NCPH and Great Lakes THATCamp

After traveling to Portland, OR, to attend NCPH and be a commentator on Jeremy Boggs and Amdanda French's session on digital history curricula, I am looking forward to attending Great Lakes THATCamp right here in East Lansing! I am planning to present a session on meaningful collaboration among public history (and digital humanities) entities and K-12 educators based on research I conducted last year while finishing my masters at NYU. Check out my session proposal here!

I am particularly interested in hearing from developers of digital humanities programs (since that's what THATCamp is all about) as to their professed education goals. Are they interested in promoting historical thinking skills? Critical thinking sills more broadly? Presenting content for shared cultural heritage? We all talk a lot about education (although "engagement" through social media has become almost as ubiquitous in digital history circles recently), but what kind of education are we providing? Do we provide the kinds of educational resources that teachers want? Should teachers want the kinds of educational resources we provide?

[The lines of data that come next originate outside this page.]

[DFT-PBEsol] amorphous phase of Ir65O35, quenched from the melt (remark: its elements have begun to separate, so it may depend on the cell's size; a learned potential made the glass): DOS(EF) = 0.84 states/(eV atom)
[DFT-r2SCAN] cubic intermetallic Al3Sc in Pm-3m, suspended (111)-oriented film, 1.18 nm in thickness,, slab of 5 atomic layers, ordered O adlayer (3.5 atoms/nm²) on the top surface: density of states at the Fermi energy per conductor atom = 0.335 states/(eV atom)
[r2SCAN on PBEsol geometries] amorphous ZrSi2, melt-quenched (remark: a learned potential made the glass): DOS(EF) = 0.41 states/(eV atom), energy above the Cmcm crystal = 0.310 eV/atom
[DFT-PBEsol] cubic Mo in Im-3m, randomly distributed substitutional Si on Mo sites, defect-to-lattice-site ratio 3.0:100: Fermi-level DOS per atom = 0.56 states/(eV atom)
[DFT-r2SCAN] tetragonal intermetallic CuAl2 in I4/mcm, suspended (101)-oriented film, 0.75 nm in thickness,, 12 atomic planes, both surfaces ending in Al 0.34 Å above the adjacent Cu plane as cut, ordered H overlayer adsorbed on the upper surface at a coverage of 4.3 atoms nm⁻²: density of states at the Fermi energy per conductor atom = 0.361 states/(eV atom)
[RPBE on rescaled r2SCAN geometries] hexagonal Ru in P6_3/mmc, suspended (0001)-oriented film, 1.07 nm in thickness,, slab of 5 atomic layers, ordered O adlayer (7.9 atoms/nm²) on the top surface: density of states at the Fermi energy per conductor atom = 1.01 states/(eV atom)
[DFT-PBEsol] cubic Co in Fm-3m, suspended (111)-oriented film, 1 nm in thickness,, 5-atomic-layer-thick film (remark: a lower magnetic state may have been missed): Fermi-level DOS per atom = 1.73 states/(eV atom)
[PBEsol on rescaled r2SCAN geometries] cubic intermetallic NiAl in Pm-3m, suspended (111)-oriented film, 0.74 nm in thickness,, 9-atomic-layer slab, Al termination on both surfaces, ordered N overlayer adsorbed on the upper one at a coverage of 7.1 atoms/nm²: density of states at the Fermi energy per conductor atom = 0.774 states/(eV atom)
[PBEsol + non-self-consistent spin-orbit coupling on rescaled r2SCAN geometries] cubic Ag in Fm-3m, unsupported Ø 0.87 nm nanowire with [100] axial orientation, made, 14 atoms per period: Fermi-level DOS per atom = 0.454 states/(eV atom)
[RPBE on rescaled r2SCAN geometries] cubic Ir in Fm-3m, suspended (110)-oriented film, 1.09 nm in thickness,, slab of 8 atomic layers, ordered F adlayer (9.5 atoms/nm²) on the top surface (remark: functionals differ widely on its moments): density of states at the Fermi energy per conductor atom = 1.26 states/(eV atom)
[LDA on PBEsol geometries] NbSi2 in P6222, randomly placed interstitial O atoms, 12.2 per 100 lattice sites: Fermi-level DOS per atom = 0.34 states/(eV atom)
[r2SCAN on PBEsol geometries] amorphous phase of Co20Al80, quenched from the melt (remark: a learned potential made the glass): DOS(EF) = 0.35 states/(eV atom)
[DFT-r2SCAN] TiSi2 in Fddd, free-standing 0.64 nm thick (001) film, with a the shortest axis and c the longest, 3 atomic layers, with 5.1 N atoms/nm² adsorbed in an ordered layer on the top face: density of states at the Fermi energy per conductor atom = 0.387 states/(eV atom)
[PBEsol on rescaled r2SCAN geometries] cubic Nb in Im-3m, unsupported Ø 0.75 nm nanowire with [111] axial orientation, made, 7 atoms per period: Fermi-level DOS per atom = 1.33 states/(eV atom)
[r2SCAN on PBEsol geometries] RhAl in Pm-3m, randomly placed Al vacancies, 2.8 per 100 lattice sites, or 6% of the Al sites: Fermi-level DOS per atom = 0.15 states/(eV atom)
[r2SCAN on PBEsol geometries] hexagonal tungsten carbide WC in P-6m2, randomly distributed substitutional B on C sites, C-site fraction 24%, overall site fraction 11.8/100: Fermi-level DOS per atom = 0.27 states/(eV atom)
[r2SCAN on PBEsol geometries] trigonal intermetallic Ni2Al3 in P-3m1, randomly distributed substitutional Al on Ni sites, Ni-site fraction 15%, overall site fraction 6.0/100: Fermi-level DOS per atom = 0.22 states/(eV atom)
[LDA on PBEsol geometries] cubic intermetallic Al2Y in Fd-3m, randomly distributed substitutional Y on Al sites, Al-site fraction 9%, overall site fraction 5.9/100: Fermi-level DOS per atom = 0.61 states/(eV atom)
[DFT-r2SCAN] TaP in I41md, free-standing 0.66 nm thick (100) film, 4 atomic layers: Fermi-level DOS per atom = 0.429 states/(eV atom)
[DFT-r2SCAN] cubic cobalt silicide CoSi2 in Fm-3m, suspended (110)-oriented film, 0.75 nm in thickness,, 4-atomic-layer-thick film: Fermi-level DOS per atom = 0.539 states/(eV atom)
[PBEsol on rescaled r2SCAN geometries] cubic Ta in Im-3m, suspended (110)-oriented film, 1.17 nm in thickness,, slab of 5 atomic layers, ordered N adlayer (6.5 atoms/nm²) on the top surface: density of states at the Fermi energy per conductor atom = 1.23 states/(eV atom)
[r2SCAN on PBEsol geometries] cubic intermetallic RuAl in Pm-3m, randomly distributed substitutional Cu on Ru sites, Ru-site fraction 12%, overall site fraction 6.1/100: Fermi-level DOS per atom = 0.60 states/(eV atom)
[r2SCAN on PBEsol geometries] Al3Nb in I4/mmm, antisite disorder, D022 structure, long-range order parameter 0.00, where 1 is ordered and 0 random (remark: a cell changed shape, which a film might not allow): Fermi-level DOS per atom = 0.47 states/(eV atom), excess energy per atom over the defect-free crystal = 0.314 eV atom⁻¹
[r2SCAN on PBEsol geometries] cubic intermetallic Al3Zr in Pm-3m, antisite mixing between the sublattices, long-range order parameter S = 0.74, with 1 fully ordered and 0 fully disordered: Fermi-level DOS per atom = 0.41 states/(eV atom), excess energy per atom over the defect-free crystal = 0.132 eV atom⁻¹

As I learned through my interviews with museum educators, archivists and creators of digital history projects, we imagine multiple audiences for our content, but when we are forced to justify our existence to legislators and funders, it's all education all the time.

Beginning with a dine-around I'm organizing in Portland at the NCPH conference on a similar topic, I hope to have a great couple of weeks debating education policy, goals and resources with public historians and digial humanists in March!

Thursday, February 11, 2010

Writers and Real Estate

Oberlin professor, Anne Trubek offers this interesting perspective on the dismal prospect of turning writers' former homes into tourist destinations. Even as a great lover of literature and of museums, I'll admit that the only writer's home museums I've been to that felt worth writing home about are the James Joyce house in Dublin and the L. M. Montgomery home on Prince Edward Island in Canada. Dublin has so thoroughly embraced Joyce as its most iconic voice, that this makes a lot of sense. The same is true (perhaps even to excess!) of PEI.

The famous person's home as museum works best when that person inhabited the place thoroughly and for a significant period of time. Although a home can be turned into a resonant artifact with proper attention to interpretation, it ultimately needs to be worthy of such a transformation to warrant it.